• Exercise aim: List the three rules, numbered 2.1 to 2.3, for mapping a message to a partition that are given in the email thread on the produce request wire format below.

• Page extract:
↓

Re: produce request wire format question

Dave Peterson Thu, 23 May 2013 09:43:44 -0700

Ok, thanks for the information.  Looking at the wire format for the
metadata response, I see that the right hand side of the TopicMetadata
production contains a TopicErrorCode, and the right hand side of the
PartitionMetadata production contains a PartitionErrorCode.  Are both
of these 16-bit values?  In general, where it isn't stated explicitly in
the documentation, can I assume that all error codes are 16-bit values?


Thanks,
Dave


On Wed, May 22, 2013 at 4:29 PM, Neha Narkhede <[email protected]> wrote:
> 1. Correct
> 2. The producer does not use or depend on zookeeper anymore. It refreshes
> its view of the cluster metadata by using a TopicMetadataRequest to any of
> the kafka brokers. It maps a message to a partition using the following
> rules -
> 2.1 If a message has no key, use any available partition
> 2.2 If a message has a key and the user has defined a custom partitioner,
> use it to map the key to a partition id
> 2.3 If a message has a key and the user has not defined a custom
> partitioner, use the default hash based partitioner that ships with Kafka
>
> Thanks,
> Neha
>
>
> On Wed, May 22, 2013 at 1:33 PM, Dave Peterson <[email protected]>wrote:
>
>> Ok, the picture I have in my mind of how things work in 0.8 (from a
>> producer's point of view) is as follows:
>>
>>     1.  An application program sends log messages to a producer.  Each
>>         message is provided as a key/value pair, where the key is chosen
>>         by the application and the value is the message contents.  By its
>>         choice of key, the application may influence or control which
>>         partition the message gets sent to.

↑

• Data below:
↓

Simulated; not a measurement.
{"subject": "A step of wet etching: the Si–N bond of Si(NHSiH₃)₂(OH)–NHSiH₃, attacked in water by H₂PO₄⁻, with 3 further water molecules", "context": "The cluster is a free molecule that stands for one site of silicon nitride, with no lattice to hold it. The etchant is met in hot phosphoric acid. Clusters and etchants are crossed systematically, so this needn't be a workable etch, and one step's rate isn't a film's etch rate.", "cluster_smiles": "O[Si:1](N[SiH3])(N[SiH3])[NH:2][SiH3]", "etchant_smiles": "[O-:3]P(O)(O)=O", "numbered_atoms": "1 is the centre, 2 leaves it, and 3 or an atom like it attacks. Protons on N, O, S and halogens are free to move, so the names are of the starting forms.", "total_charge": -1, "method": {"search": "A learned potential (OrbMol-v2), with a correction for the solvent that we fitted to DFT, searched at random for the complexes, intermediates and saddles, with protons passing directly or by way of the other molecules. It kept only paths on which the named etchant breaks the named bond, though a water may bind the centre too, and which leave the cluster's other bonds whole. So an attack by another of the molecules, on another bond or on a capping group may be faster. Most of that search ran on a quicker network that we taught to copy the potential, which then refined the lowest. All structures are closed shells, so no path by way of radicals, or of the solid's own electrons and holes, was searched.", "structures_and_vibrations": "B3LYP-D4 in PySCF, in a C-PCM continuum of water with SMD's radii (but at least 2 Å for metals), then converged the lowest candidates, followed each saddle downhill to both its ends by relaxations in short steps, and gave the vibrations, by differences of its forces. Its basis is def2-SVP on H to F, and def2-TZVP on heavier atoms without the main groups' f functions, with diffuse functions on N, chalcogens and halogens. Every structure, vibration and energy here is from DFT or beyond. B3LYP-D4 can misjudge two unlike saddles by 30 kJ/mol against ωB97M-V, so one that it passed over may be lower in that method.", "energies": "Final energies are single points by PySCF, in the def2-TZVPD basis with density fitting, in SMD's continuum of water at 25 °C, with SMD18's radii for Br and I and at least 2 Å for each metal. Elements past Kr have def2's scalar-relativistic core potentials, and there is no other relativity, no spin–orbit coupling and no counterpoise correction. The second continuum is C-PCM, with 1.2 times the van der Waals radii (1.32 Å for H, and at least 2.4 Å for metals) and no surface tensions. The values in a vacuum are on the same structures. There most ions with two or more negative charges don't bind their last electrons, which only the basis holds in. CCSD(T) is a composite estimate of its basis limit in a vacuum, with ωB97M-V's solvation energy added: Hartree–Fock in quadruple zeta, MP2's correlation extrapolated from triple and quadruple zeta (both by PySCF), and Psi4's DLPNO-CCSD(T) less its local MP2 in triple zeta, with its normal cut-offs, but for a tight one on pairs and looser ones on triples. The bases are jun-cc-pV(n+d)Z for H, B to F and Al to Cl, cc-pwCVnZ for the d block, and aug-cc-pwCVnZ less its highest diffuse shell for the heavier p block, with core potentials from Cu on. The d block's outer cores and the heavier p block's d shells are correlated, and other cores are frozen. On 14 small reactions of ours, the local approximation was 0.014 eV (0.6% of their mean size) from canonical CCSD(T) on average, and at most 0.04 eV (3%), and bound every complex a little too weakly.", "charges_and_bond_orders": "Charges, Wiberg's bond orders (both in intrinsic atomic orbitals) and frontier levels are ωB97M-V's in SMD. Atoms are numbered by their lines in that point's own structure, and angles are in degrees.", "free_energies": "A free energy adds to each method's energy the zero-point and thermal terms of a rigid rotor and harmonic oscillator, with Grimme's free-rotor entropy for soft modes, at 1 mol/L. Each state is the lowest arrangement 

0.8459, 0.7801], ["Hf", 0.0915, 0.8594, 0.5865], ["Al", 0.9965, 0.7512, 0.3703], ["O", 0.138, 0.9643, 0.6542], ["Al", 0.1956, 0.684, 0.5915], ["Hf", 0.0084, 0.1704, 0.4411], ["Hf", 0.144, 0.1527, 0.6541], ["O", 0.4964, 0.8682, 0.4701], ["O", 0.4511, 0.4259, 0.7839], ["O", 0.6274, 0.8034, 0.8183], ["O", 0.9268, 0.5767, 0.8022], ["O", 0.0042, 0.0964, 0.509], ["Hf", 0.0685, 0.6245, 0.4625], ["Al", 0.4541, 0.0127, 0.7595], ["Hf", 0.4484, 0.7632, 0.8341], ["O", 0.5612, 0.02, 0.2872], ["O", 0.7347, 0.713, 0.4909], ["O", 0.9046, 0.0081, 0.8044], ["O", 0.6369, 0.4124, 0.5814], ["Hf", 0.4909, 0.2819, 0.4409], ["O", 0.947, 0.7131, 0.4327], ["Al", 0.7845, 0.3854, 0.4544], ["O", 0.0286, 0.6738, 0.6218], ["O", 0.1395, 0.7297, 0.5349], ["O", 0.761, 0.6836, 0.649], ["O", 0.3589, 0.6021, 0.3972], ["O", 0.2463, 0.6879, 0.6564], ["O", 0.5626, 0.0035, 0.6426], ["O", 0.8813, 0.5322, 0.4987], ["O", 0.4245, 0.141, 0.7757], ["O", 0.3658, 0.4765, 0.3209], ["Al", 0.8012, 0.9025, 0.3656], ["Al", 0.7628, 0.625, 0.3196], ["O", 0.9684, 0.0351, 0.3856], ["O", 0.362, 0.7187, 0.5597], ["Al", 0.0716, 0.6303, 0.681], ["O", 0.5894, 0.4117, 0.6743], ["O", 0.2504, 0.1981, 0.5885], ["O", 0.2126, 0.3377, 0.4951], ["Hf", 0.2191, 0.158, 0.5136], ["Hf", 0.4972, 0.3147, 0.7437], ["O", 0.1767, 0.126, 0.4388], ["O", 0.7176, 0.8697, 0.7193], ["O", 0.6928, 0.6318, 0.2605], ["O", 0.5316, 0.7275, 0.3105], ["Hf", 0.3383, 0.9008, 0.5131], ["Al", 0.4091, 0.0096, 0.6407], ["O", 0.9334, 0.3451, 0.7751], ["O", 0.3159, 0.5495, 0.8345], ["O", 0.5032, 0.7086, 0.649], ["O", 0.0548, 0.4694, 0.683], ["O", 0.2406, 0.8213, 0.4477], ["Al", 0.2514, 0.645, 0.3609], ["Hf", 0.6875, 0.1745, 0.3413], ["O", 0.5436, 0.0037, 0.3849], ["O", 0.8097, 0.1712, 0.5735], ["O", 0.5364, 0.0209, 0.5447], ["O", 0.5882, 0.275, 0.3124], ["O", 0.9363, 0.4423, 0.4209], ["O", 0.9431, 0.8883, 0.5741], ["Al", 0.1858, 0.9339, 0.7152], ["O", 0.645, 0.7716, 0.4002], ["O", 0.0247, 0.1286, 0.7161], ["O", 0.993, 0.1426, 0.6105], ["Hf", 0.3378, 0.9511, 0.3918], ["O", 0.3381, 0.2567, 0.6817], ["O", 0.8953, 0.5901, 0.3333], ["O", 0.8646, 0.3195, 0.3294], ["O", 0.139, 0.9994, 0.7629], ["O", 0.6746, 0.4568, 0.4443], ["O", 0.6904, 0.2568, 0.5004], ["O", 0.3745, 0.4729, 0.6], ["O", 0.1458, 0.9194, 0.3644], ["O", 0.1516, 0.2738, 0.7912], ["O", 0.8372, 0.7512, 0.7706], ["O", 0.3, 0.8861, 0.5977], ["Hf", 0.5421, 0.8627, 0.5904], ["Hf", 0.5914, 0.7515, 0.4732], ["O", 0.2707, 0.4951, 0.7336], ["O", 0.1865, 0.5463, 0.4798], ["O", 0.3792, 0.1506, 0.3755], ["O", 0.1386, 0.497, 0.5877], ["Al", 0.5069, 0.623, 0.363], ["O", 0.4078, 0.3871, 0.4102], ["Hf", 0.7646, 0.5156, 0.6397], ["Hf", 0.2825, 0.5084, 0.5368], ["Al", 0.6782, 0.769, 0.6635], ["O", 0.5985, 0.5358, 0.3449], ["Hf", 0.7158, 0.0368, 0.6908], ["O", 0.1434, 0.3417, 0.4034], ["O", 0.4662, 0.3857, 0.2606], ["Al", 0.1524, 0.079, 0.375], ["O", 0.6197, 0.0597, 0.7434], ["Al", 0.9317, 0.6858, 0.7529], ["O", 0.3532, 0.9732, 0.7021], ["O", 0.4799, 0.1694, 0.613], ["Al", 0.5427, 0.8847, 0.3296], ["O", 0.8823, 0.5441, 0.7087], ["Hf", 0.6211, 0.0708, 0.4599], ["O", 0.4283, 0.0646, 0.4589], ["O", 0.3941, 0.8651, 0.7949], ["Hf", 0.4287, 0.3279, 0.3289], ["Hf", 0.4471, 0.3342, 0.6144], ["Al", 0.4976, 0.5569, 0.2669], ["Hf", 0.967, 0.3142, 0.6195], ["Hf", 0.6634, 0.2325, 0.5733], ["O", 0.2082, 0.2198, 0.3317], ["O", 0.8215, 0.3725, 0.6177], ["Hf", 0.2949, 0.5421, 0.6599], ["O", 0.7274, 0.991, 0.3387], ["Al", 0.8008, 0.6181, 0.4699], ["O", 0.7302, 0.9201, 0.6272], ["O", 0.1072, 0.6566, 0.3806], ["Al", 0.1935, 0.3721, 0.3396], ["Hf", 0.8641, 0.0061, 0.5624], ["Hf", 0.0529, 0.3247, 0.7298], ["O", 0.1349, 0.4903, 0.3295], ["O", 0.2119, 0.9812, 0.5288], ["O", 0.1518, 0.3375, 0.6577], ["O", 0.4353, 0.57, 0.4861], ["O", 0.668, 0.8743, 0.5366], ["O", 0.8736, 0.2184, 0.6836], ["O", 0.0938, 0.7582, 0.7251], ["O", 0.4353, 0.6048, 0.2172], ["O", 0.666, 0.2442, 0.4105], ["Al", 0.0716, 0.098, 0.7747], ["Al", 0.301, 0.4515, 0.4387], ["Al", 0.9722, 0.4821, 0.3546], ["O", 0.8082, 0.1025, 0.4481], ["O", 0.6757, 0.3635, 0.767], ["O", 0.4189, 0.2721, 0.507], ["Al", 0.3057, 0.4292, 0.7875], ["O", 0.3567, 0.8138, 0.3429], ["O", 0.8599, 0.79, 0.3448], ["O", 0.4448, 0.8085, 0.9026], ["Al", 0.8421, 0.4234, 0.7627], ["H", 0.433, 0.686, 0.224], ["H", 0.7352, 0.6614, 0.2285], ["H", 0.6122, 0.3127, 0.2792], ["H", 0.5108, 0.016, 0.2581], ["H", 0.8803, 0.5777, 0.8319], ["H", 0.8777, 0.0597, 0.825], ["H", 0.4298, 0.8716, 0.9212], ["H", 0.2576, 0.5133, 0.8631]]}, "definitions": "The barrier for holes is the channel's valence edge less the insulator's, and that for electrons is the insulator's conduction edge less the channel's. By our own rule, the glass's valence edge passes over one filled level for every 20 anions, which in oxides usually puts it 0.2 to 0.7 eV under the highest, and with nitrogen can put it further. Its conduction edge passes over up to as many empty levels that are spread over fewer than ten atoms.", "run_times": ["r²SCAN and HSE06 on the channel in our DFT code, 2 runs (3 to 12 atoms): 24 to 45 s each on 16 vCPUs (AMD EPYC, Intel Xeon).", "melt, quench and vibrations of the glass with PET-MAD, 6 runs (110 atoms): 1,183 to 3,055 s each on 4 vCPUs (AMD EPYC, Intel Xeon).", "r²SCAN relaxation of the glass in our DFT code, 6 runs (110 atoms): 103 to 421 s each on 16 vCPUs (AMD EPYC, Intel Xeon).", "levels of the glass in our DFT code, once with HSE06 and twice with dielectric-dependent PBE0, 6 runs (110 atoms): 289 to 497 s each on 16 vCPUs (AMD EPYC).", "melt and quench of the film with PET-MAD, 16 runs (144 atoms): 2,312 to 3,103 s each on 4 vCPUs (AMD EPYC).", "relaxation of the sheet on the film with PET-MAD and D3, 16 runs (180 atoms): 333 to 708 s each on 4 vCPUs (AMD EPYC, Intel Xeon).", "r²SCAN+rVV10 relaxation of the stack in our DFT code, 16 runs (180 atoms): 97 to 566 s each on 16 vCPUs (AMD EPYC, Intel Xeon)."]}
{"material": "NbAu₂ on Si(001)", "family": "metallic compounds on silicon and germanium", "design": {"semiconductor": "Si", "face": "(001)", "contact": "NbAu2"}, "name": "NbAu₂ on Si(001)", "semiconductor": "Si", "semiconductor_face": "(001)", "contact": "NbAu2", "contact_structure": "relaxed from COD 1510446", "contact_space_group": "P6/mmm", "spin": "none, so any magnetic order is left out", "terminating_element": null, "segregated_element": null, "method": "Periodic cells of alternating semiconductor and contact, each with two interfaces and its own orientation of the contact, which takes the strain. The learned potential PET-MAD chose each cell's endings and arrangement. Our DFT code then relaxed all but the semiconductor's middle in r²SCAN (PAW, 480 eV). A barrier joins r²SCAN's Fermi level to the bulk's HSE06 band edges through the electrostatic potential in that middle, with spin–orbit coupling in the valence edge. It and the interface energy are means of the cell's two interfaces. The interface energy is against the bulk semiconductor and the strained contact, whose strain energy is the learned potential's, at the chemical potentials given, and against the pure element for any added atoms. A relaxation has settled once its forces are under 0.12 eV/Å and the next step promises under 0.03 eV, or once they are under 0.35 eV/Å and two steps have gained under 0.03 eV.", "check_against_measurements": {"summary": "This method failed its comparison with measurements on such contacts. Against published barriers of 12 compound contacts on Si and Ge, half of them sputtered nitrides and most with one reading, it was 0.30 eV off (root mean square). The difference between two contacts was 0.36 eV off, which is worse than the 0.26 eV of predicting none, and had the right sign in only 7 of 18 pairs that differ by 0.2 eV or more. Three of the nitrides, including the worst miss, had an amorphous layer at the interface, which the calculation lacks, but it fails without them too. SiGe and interface energies are unchecked. So these values are this method's, and aren't known to be a real contact's.", "properties": {}}, "notes": ["every interface is clean and at 0 K; the search lets the outer 3 to 4 Å of each crystal mix, which for a reactive metal can take up most or all of the contact, as that may be only 11 Å thick", "the search is short and can miss the lowest arrangement, and the barriers have no image lowering or band bending", "the k-mesh is shifted to leave out the zone's centre, so states at a band's very edge aren't sampled; a negative barrier means that the Fermi level lies in the band, and its size is rough", "VASP supplied the band edges' small steps from the k-mesh to the true extrema, and the spin–orbit shift"], "caution": "Some of these results are doubtful; see the notes after them.", "electron_barrier_eV": 0.49, "hole_barrier_eV": 0.62, "hse06_band_gap_eV": 1.12, "interface_energy_J_per_m2": 0.91, "values_are": "means over the cells", "cells_without_a_result": 0, "barrier_standard_error_eV": 0.07, "barrier_standard_error_is": "from the 0.14 eV by which such a contact's cells usually scatter", "chemical_potentials_against_the_elements_eV": {"Si": 0.0, "Nb": -0.25, "Au": -0.13}, "cells": [{"contact_face": "(11-20)", "contact_strains_percent": [1.1, -0.8], "area_angstrom2": 44.4, "formula": "Au24Nb16Si48", "electron_barrier_eV": 0.4, "hole_barrier_eV": 0.72, "interface_energy_J_per_m2": 0.84, "depth_of_the_deepest_atom_whose_bonding_differs_from_the_bulks_angstrom":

↑

• Task answer:
2.1 If a message has no key, use any available partition.
2.2 If a message has a key and the user has defined a custom partitioner, use it to map the key to a partition id.
2.3 If a message has a key and the user has not defined a custom partitioner, use the default hash based partitioner that ships with Kafka.